The Wall Street Journal reported earlier this week that Procter & Gamble is thinking of dropping one of its flagship brands, Ivory Soap, as part of an effort “to clear out weaker performers to focus on…brands that account for almost all its revenue and profit.”

Ivory Soap’s ads were a part of every Baby Boomer’s life.

Ivory

Who could forget the T.V. announcer telling us “it’s 99 and 44/100ths percent pure”? The first Ivory T.V. commercial aired in 1939, on a Cincinatti Reds-Brooklyn Dodgers game, just 5 months after television was introduced in the U.S. By the 1950s, Ivory was a sponsor of soap operas, like The Guiding Light (I still remember my Grandma Rose faithfully watching it every afternoon). In the mid-1970s, Ivory made advertising history by sponsoring the “Nominate the Ivory Girl” contest; we see wineries today doing similar things.

So why would P&G kill the brand off? “Marginal or underperforming brands collectively are holding back the company, which needs to be more nimble in a competitive environment,” says the WSJ, noting that Ivory’s share of the U.S. bar soap market has dropped to 3.4%, down nearly 20% from ten years ago.

No doubt company execs feel a strong bond for Ivory, which “got P&G into the magic of branding.” But no management team can afford to keep a dying brand on life support forever. So how does a company know when it’s time to pull the plug?

That brands come and go is no secret. Ever hear of these wineries: Monte Vista, Old Madrid, Mancuso, Garrett & Co., Colton, Poway, Scatena Bros.? All were thriving 70 years ago; now, all gone, alas. Why? “All happy families are alike; each unhappy family is unhappy in its own way.” Tolstoy’s maxim suggests that the demise of each winery or brand is due to its own peculiar causes; but we can generalize about them all and say they failed to keep up with the times.

You can tell when a winery’s failing to keep up with the times by looking at who it sells wine to, especially through its club. Are its customers all “of a certain age”? If they are, the winery has one foot in the grave, literally. This is why wineries are so interested in reaching out to Millennials. At least, they’ll be around for a while.

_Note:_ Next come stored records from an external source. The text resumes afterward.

Relaxed structures from a DFT study of the (11-22) twin boundary in WC-type WC

They can include metastable forms and reference structures, such as a clean host or a free molecule. Learned potentials proposed many of the starting structures, and made any amorphous part.

One form of the boundary (WC), relaxed in r2SCAN:
{"group": "P2_12_12_1", "cell": {"a": 4.065, "b": 5.045, "c": 24.651}, "sites": [["C", "4a", 0.1005, 0.8683, 0.3934], ["C", "4a", 0.1038, 0.6358, 0.5235], ["C", "4a", 0.1155, 0.6349, 0.6881], ["C", "4a", 0.1286, 0.8655, 0.2293], ["C", "4a", 0.1442, 0.6352, 0.8528], ["C", "4a", 0.1651, 0.8603, 0.0634], ["W", "4a", 0.109, 0.4691, 0.6053], ["W", "4a", 0.1169, 0.0355, 0.4751], ["W", "4a", 0.117, 0.032, 0.3116], ["W", "4a", 0.1291, 0.4681, 0.7707], ["W", "4a", 0.1457, 0.031, 0.1464], ["W", "4a", 0.1646, 0.4632, 0.9346]]}

One form of the boundary (WC), relaxed in r2SCAN:
{"group": "P2_12_12_1", "cell": {"a": 4.065, "b": 5.045, "c": 24.474}, "sites": [["C", "4a", 0.1027, 0.032, 0.5227], ["C", "4a", 0.1065, 0.4644, 0.3951], ["C", "4a", 0.1158, 0.0354, 0.6878], ["C", "4a", 0.1286, 0.4662, 0.229], ["C", "4a", 0.1426, 0.0343, 0.8539], ["C", "4a", 0.1673, 0.4572, 0.064], ["W", "4a", 0.103, 0.6284, 0.4757], ["W", "4a", 0.1052, 0.87, 0.6056], ["W", "4a", 0.1167, 0.632, 0.3119], ["W", "4a", 0.1294, 0.8678, 0.7709], ["W", "4a", 0.1435, 0.6305, 0.1458], ["W", "4a", 0.1603, 0.866, 0.9377]]}

One form of the boundary (WC), relaxed in r2SCAN:
{"group": "P2_1", "cell": {"a": 4.065, "b": 24.945, "c": 5.045, "beta": 90.0}, "sites": [["C", "2a", 0.0128, 0.1445, 0.6929], ["C", "2a", 0.0392, 0.9803, 0.6985], ["C", "2a", 0.0668, 0.8143, 0.6933], ["C", "2a", 0.1924, 0.3595, 0.7949], ["C", "2a", 0.2171, 0.521, 0.8007], ["C", "2a", 0.25, 0.6808, 0.804], ["C", "2a", 0.2706, 0.1012, 0.2024], ["C", "2a", 0.2956, 0.9393, 0.1994], ["C", "2a", 0.3146, 0.7763, 0.2123], ["C", "2a", 0.4483, 0.3988, 0.3007], ["C", "2a", 0.4747, 0.23, 0.6895], ["C", "2a", 0.4753, 0.5622, 0.3027], ["W", "2a", 0.0089, 0.729, 0.5085], ["W", "2a", 0.0264, 0.0621, 0.5333], ["W", "2a", 0.0527, 0.899, 0.5337], ["W", "2a", 0.1754, 0.2816, 0.9723], ["W", "2a", 0.2029, 0.4398, 0.967], ["W", "2a", 0.2275, 0.6023, 0.9687], ["W", "2a", 0.2605, 0.1799, 0.0311], ["W", "2a", 0.2841, 0.0209, 0.0322], ["W", "2a", 0.3118, 0.8576, 0.0314], ["W", "2a", 0.4389, 0.3183, 0.4695], ["W", "2a", 0.4602, 0.4806, 0.468], ["W", "2a", 0.4885, 0.6451, 0.4694]]}

One form of the boundary (50 C and 50 W atoms), relaxed in r2SCAN:
100
Lattice="5.0449 4.0651 0 -5.0449 4.0651 0 0 0 26.6498" pbc="T T T"
W -1.367 3.709 0.258
W 3.68 3.709 0.256
C -2.203 5.742 0.261
C 2.837 5.744 0.259
C 0.314 2.727 1.272
W 1.15 4.75 1.273
W -3.887 4.758 1.274
C 0.317 6.79 1.278
W -1.373 1.731 2.288
C -2.197 3.76 2.301
C 2.834 3.759 2.291
W -1.367 5.795 2.293
C 0.31 0.743 3.305
W 1.146 2.771 3.32
C 0.303 4.797 3.303
W 1.165 6.845 3.309
W -1.349 3.784 4.347
W 3.678 3.865 4.305
C -2.227 5.845 4.274
C 2.808 5.853 4.26
W 1.179 4.838 5.303
C 0.365 2.847 5.376
W -3.824 4.854 5.354
C 0.364 6.957 5.383
W -1.37 6.003 6.201
C 2.732 3.824 6.365
C -2.894 4.729 7.396
C 2.233 4.759 7.36
W 1.242 6.716 7.431
W 1.237 2.603 7.461
W -1.144 1.505 8.501
C -0.319 3.534 8.57
W -1.169 5.51 8.634
C -0.301 7.584 8.585
C -2.835 2.498 9.478
C 2.201 2.511 9.524
W 1.365 4.541 9.503
W -3.678 4.554 9.489
C -0.338 1.443 10.518
W -1.157 3.464 10.544
W 3.894 3.478 10.536
C -0.286 5.51 10.59
C -2.845 4.482 11.546
C 2.202 4.477 11.544
W 1.368 2.445 11.55
W 1.377 6.506 11.554
W -1.158 1.393 12.57
C -0.314 3.428 12.569
W -1.153 5.459 12.575
C -0.313 7.495 12.568
C -2.837 2.386 13.584
C 2.203 2.388 13.586
W -3.68 4.421 13.581
W 1.367 4.422 13.582
C -0.317 1.34 14.603
W -1.15 3.38 14.598
W 3.887 3.372 14.599
C -0.314 5.403 14.597
W 1.367 2.335 15.618
C -2.834 4.371 15.616
C 2.197 4.37 15.626
W 1.373 6.399 15.612
W -1.165 1.285 16.634
C -0.303 3.333 16.628
W -1.146 5.359 16.644
C -0.31 7.387 16.63
C -2.808 2.277 17.585
C 2.227 2.285 17.599
W -3.678 4.265 17.63
W 1.349 4.346 17.672
W -1.179 3.292 18.628
C -0.364 1.173 18.708
W 3.824 3.276 18.679
C -0.365 5.283 18.701
W 1.37 2.127 19.526
C -2.732 4.307 19.69
C -2.233 3.371 20.685
C 2.894 3.402 20.721
W -1.242 1.414 20.756
W -1.237 5.527 20.786
W 1.144 6.625 21.826
C 0.301 0.546 21.91
C 0.319 4.596 21.895
W 1.169 2.62 21.959
W -1.365 3.589 22.827
W 3.678 3.576 22.814
C -2.201 5.619 22.849
C 2.835 5.632 22.803
C 0.338 6.687 23.843
C 0.286 2.62 23.915
W -3.894 4.652 23.861
W 1.157 4.667 23.868
W -1.377 1.624 24.879
C 2.845 3.648 24.871
C -2.202 3.653 24.869
W -1.368 5.685 24.875
C 0.313 0.635 25.893
W 1.153 2.671 25.9
C 0.314 4.702 25.894
W 1.158 6.738 25.895

The cleaved cell (24 C and 24 W atoms), relaxed in r2SCAN:
48
Lattice="5.0449 0 0 0 4.0651 0 0 0 37.6506" pbc="T T F"
C 0.635 0.814 7.078
W 4.888 2.675 7.18
W 2.408 1.624 8.086
C 3.239 3.631 8.156
W 4.887 0.615 9.111
C 0.678 2.648 9.084
C 3.189 1.585 10.118
W 2.371 3.614 10.113
C 0.681 0.55 11.144
W 4.887 2.571 11.149
W 2.362 1.536 12.151
C 3.206 3.567 12.152
W 4.888 0.489 13.172
C 0.681 2.521 13.174
C 3.206 1.48 14.189
W 2.364 3.519 14.184
C 0.686 0.425 15.198
W 4.891 2.452 15.215
W 2.369 1.455 16.23
C 3.189 3.453 16.197
W 4.86 0.343 17.213
C 0.706 2.372 17.263
C 3.208 1.433 18.247
W 2.344 3.52 18.212
W 0.179 1.488 19.438
C 4.359 3.466 19.404
C 1.816 0.34 20.387
W 2.707 2.375 20.437
W 0.153 3.488 21.421
C 4.379 1.421 21.454
W 2.676 0.42 22.435
C 1.837 2.457 22.453
W 0.158 1.487 23.467
C 4.362 3.513 23.462
C 1.841 0.488 24.476
W 2.679 2.521 24.479
C 4.361 1.534 25.499
W 0.161 3.569 25.5
W 2.68 0.539 26.501
C 1.842 2.582 26.507
W 0.151 1.581 27.538
C 4.379 3.617 27.532
W 2.68 2.648 28.539
C 1.845 0.615 28.566
C 4.329 1.599 29.495
W 0.114 3.656 29.565
W 2.68 0.642 30.471
C 1.887 2.847 30.573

Actually, the analogy to “pulling the plug” is apt for this reason: How do you know when it’s actually time to do it? This can be an unbelievably difficult decision for a wine company trying to figure out what to do with an underperforming brand. Ownership may have a lot of time, experience and love invested in the brand; there’s always the chance that things can be turned around with the right marketing and sales plan. One doesn’t want to act precipitously: once you’ve killed a brand, it ain’t ever coming back.

I think I know some brands out there in California that won’t be around ten years from now. I could be wrong: there are brands I thought were moribund in 2000 that are still alive. Anyhow—have a great weekend!

  1. Bob Henry says:

    Steve,

    One of my ad agency clients was General Electric.

    Chairman and CEO Jack Welch’s had an edict: each operating unit had to rank among the top three market share/sales revenue/operating income companies in its industry — or it was sold off.

    http://www.businessweek.com/1998/23/b3581001.htm

    (Note that G.E. sold off last-place-in-the-TV-ratings broadcast network NBC to Comcast.)